Oh man this is great. I was just wishing for something like this.

Minor bug/sadness report: I did the first question, then it prompted me to log in before revealing the answer, and AFAICT the question-answer didn't get recorded and now I can't find that question again and am curious and sad. 

Thanks for the feedback! We've fixed the issue and you should be able to see our default question again after login.

I've used this a bit, but not loads. I prefer fatebook, metaculus and manifold and betting. I don't quite know why I don't use it more, here are some guesses.

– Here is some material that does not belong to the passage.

Computed values

| crystal | symmetry | case | method | remark | maximum zone-center phonon frequency (no LO-TO splitting) [cm^-1] |
|---|---|---|---|---|---|
| Au7Ge | Fm-3m | - | DFT (PBEsol) | without LO-TO splitting | 153 |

  • I found the tool kind of hard to use
  • It was hard to search for the kind of information that I use to forecast
  • Often I would generate priors based on my current state, but those were wrong in strange ways (I knew something happened but after the deadline)
  • It wasn't clear that it was helping me to get better versus doing lots of forecasting on other platforms.

This is great. It seems to directly hit at making me more "genre-savvy". If I were spending lots of time forecasting, I would probably do this for an hour a day.

The only improvement I can think of is to have forecasters study in hindsight what their ex-ante probability should have been, and show you that aggregate number too. But that seems like a lot of work plus potentially biased.

I cannot claim to have used this tool very much since it was announced, but this sure seems like the way to go if one wanted to quickly get better at any kind of medium or long-term forecasting. I would also really love a review from someone who has actually used it a bunch, or a self-review by the people who built it. 

I really like this idea and I've been enjoying using the site!

I have noticed, however, that some of the questions include how they were resolved in the description. This is not a huge issue given that the system depends on self-regulation and there is already a mechanism for skipping questions for which users have prior knowledge. That said, it was confusing when I saw the question below because I thought "if the resolution of the forecast is embedded in the description, it would be silly to include it in the question set. Therefore it must not actually be giving me information about how the question resolved."

This only happened for 2 out of the 30 questions I looked at, but it seems like something that people should be aware of.

[-]MP4mo10

This is the most lesswrongian thing I've seen in a long time. And boy, count me in.

What's to stop someone from pretending not to know the answer to a question they actually do know the answer to so they can miraculously "predict" it better and get more points?

Unfortunately, there’s no fully general solution to prevent cheating. We rely on people’s honor to skip questions they already know and intend it to be used mainly as a tool for training and competing against people you trust.